Despite impending winter weather and an emergency rule halting the removal of trees in Nevada City, city officials were unable to reach a decision on a proposed tree preservation ordinance Monday evening.

Therefore, Nevada City residents must still wait and hope that at the next meeting in two weeks there will be sufficient agreement to lift the moratorium and allow for permits to be granted for potentially hazardous trees.

The proposed ordinance – meant to protect healthy trees from cutting – has already undergone nine revisions, all of which have included contributions from residents, experts, and city staff, officials said. On Monday evening, however, several area residents spoke at public hearing and blasted the proposed ordinance for being “piecemeal,” with some speakers even calling the committee who created it “uninformed.”



Nevada City has had a tree ordinance since 1973 and many agree that, for the most part, it has worked. A 1997 amendment to the ordinance added a clause allowing for 20 percent of trees on a lot to be removed “if there was a finding that their removal was necessary to allow for reasonable use of the property,” City Engineer William Falconi wrote in a recent memo to the City Council.

The “20 percent” rule raised concern among some residents and city staff because it failed to address the specific protection of trees in Nevada City. In 2000, there were applications for the removal of several large trees sparking concern about ensuring that the city’s trees would be preserved.




Other vagaries and inconsistencies in the original one-page ordinance prompted the City Council to pass an “urgency ordinance” in April 2004, suspending tree removal permits until Jan. 1, 2005.

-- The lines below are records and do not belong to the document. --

DFT results

amorphous SiO2 with 4.1 OH per nm², carrying the product of O-H* + RuCp2 → O-Ru(C5H5)* + CpH, reaction Ru(C5H5)* + H2 → RuH* + CpH, 1.45 nm² cell, gas at 10 Pa by transition-state theory on rev-vdW-DF2//r2SCAN+rVV10 (remark: not checked against measurements; one patch of a glass that a learned potential made; the precursor's own reaction is doubtful; the slab has a lower form) -> Arrhenius activation energy of desorption of the gaseous product (250 °C) 3.91 eV, log10 of the rate constant of desorption of the gaseous product in s⁻¹ (250 °C) -19.0
amorphous Al2O3 with 7.2 OH per nm², reaction C3H9OSi* + H2O → C3H10OSi + OH* at a full inhibitor layer of (dimethylamino)trimethylsilane (bound by SiMe3(NMe2) + H* → SiC3H9* + C2H7N; 2.7 per nm²), 1.11 nm² cell, gas at 10 Pa by transition-state theory on rev-vdW-DF2//r2SCAN+rVV10 (remark: r2SCAN+rVV10 missed its lab check on layers' densities and losses; one patch of a glass that a learned potential made; other bonds change too; the slab has a lower form) -> Arrhenius activation energy of desorption of the gaseous product (250 °C) 0.70 eV, log10 of the rate constant of desorption of the gaseous product in s⁻¹ (250 °C) 11.5
amorphous Si3N4 with 4.3 NH2 and 4.3 NH per nm², reaction N-H* + Ru(EtCp)(dmpd) → N-Ru(EtCp)* + Hdmpd (Ru(EtCp)(dmpd) = (2,4-dimethylpentadienyl)(ethylcyclopentadienyl)ruthenium) at a full inhibitor layer of acetic acid (bound by AcOH + NH2* → C2H3O2* + NH3; 4.3 per nm²), 1.16 nm² cell, gas at 10 Pa by transition-state theory on ωB97M-V//r2SCAN+rVV10 (remark: not checked against measurements; its edge-sharing tetrahedra may be unusually reactive; one patch of a glass that a learned potential made; the slab has a lower form; with estimated vibrations) -> Arrhenius activation energy of desorption of the gaseous product (250 °C) 1.03 eV, log10 of the rate constant of desorption of the gaseous product in s⁻¹ (250 °C) 10.1
amorphous HfO2 with 6.7 OH per nm², reaction C5H13O3Si* + H* → C5H14O3Si at a full inhibitor layer of trimethoxy(propyl)silane (bound by Si(nPr)(OMe)3 + H* → SiC5H13O2* + CH4O; 2.5 per nm²), 1.19 nm² cell by transition-state theory on ωB97M-V//r2SCAN+rVV10 (remark: r2SCAN+rVV10 missed its lab check on layers' densities and losses; one patch of a glass that a learned potential made) -> Arrhenius activation energy of desorption of the gaseous product (250 °C) 1.06 eV, log10 of the rate constant of desorption of the gaseous product in s⁻¹ (250 °C) 9.7
hydroxylated monoclinic ZrO2(-111) with 4.5 bridging OH nm⁻², reaction C6H11O* + H2O → C6H12O + OH* at a full inhibitor layer of 3-hexyne (bound by hexyne + H* → C6H11*; 3.0 per nm²), 1.33 nm² cell, gas at 10 Pa by transition-state theory on r2SCAN+rVV10 (remark: this method missed its lab check on layers' densities and losses) -> Arrhenius activation energy of desorption of the gaseous product (250 °C) 0.87 eV, log10 of the prefactor of desorption of the gaseous product in s⁻¹ (250 °C) 18.4, log10 of the rate constant of desorption of the gaseous product in s⁻¹ (250 °C) 10.0
dimerized Si(100)-(2×1) surface saturated with one Cl atom per dimer atom, reaction Ru(dmbd)(CO)3 → Ru(dmbd)(CO)2* + CO (Ru(dmbd)(CO)3 = tricarbonyl(2,3-dimethylbutadiene)ruthenium), 1.18 nm² cell, gas at 10 Pa by transition-state theory on r2SCAN+rVV10 (remark: not checked against measurements) -> Arrhenius activation energy of desorption of the gaseous product (250 °C) 0.08 eV, log10 of the prefactor of desorption of the gaseous product in s⁻¹ (250 °C) 13.5, log10 of the rate constant of desorption of the gaseous product in s⁻¹ (250 °C) 12.7
a-TiO2 (4.1 OH/nm²), reaction O-H* + TiCl4 → O-TiCl3* + HCl, 1.46 nm² cell, gas at 10 Pa by transition-state theory on rev-vdW-DF2//r2SCAN+rVV10 (remark: not checked against measurements; one patch of a glass that a learned potential made) -> Arrhenius activation energy of desorption of the gaseous product (250 °C) 0.30 eV, log10 of the rate constant of desorption of the gaseous product in s⁻¹ (250 °C) 12.3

In the meantime, city officials would work together on amending the “tree removal” ordinance into a “tree preservation” ordinance.

After a four-month process in which the committee considered similar preservation documents from several other cities – including Jackson’s nine-page document and Santa Cruz’s 105-page document – they were hoping the City Council would move the ordinance forward Monday.

However, opponents called the ordinance “not historically consistent,” lacking a section on liability, failing to address safety concerns, potentially raising property values, and infringing upon the ability for residents to thoroughly enjoy their own land.

Resident Bill Newton warned that the proposal could cause vigilante behavior between neighbors over trees because of lack of enforcement. Foresters and tree removal contractors said they were concerned about falling trees in heavy winter winds.

Others were concerned about the lack of communication between the city staff and residents on the issue. Many were confused about whether they had the most updated version of the ordinance or not.

“Tonight, I don’t think I have the right ordinance. It seems like it is way more complicated,” said Andrew Cassano, a former city planner for Nevada City.

One of the lone supporting voices was resident Kevin Thompson, who said: “On the whole, I think (the proposed ordinance) is great. I think it is more important that these types of decisions go to deliberative bodies.” Thompson said he thought the simpler version would give the planning commission more leeway to make the important decisions on a case-by-case basis.

At the end of the four-hour meeting Monday night, the City Council opted to take the proposed ordinance back to the committee’s table to draft a simplified version – and hope for agreement.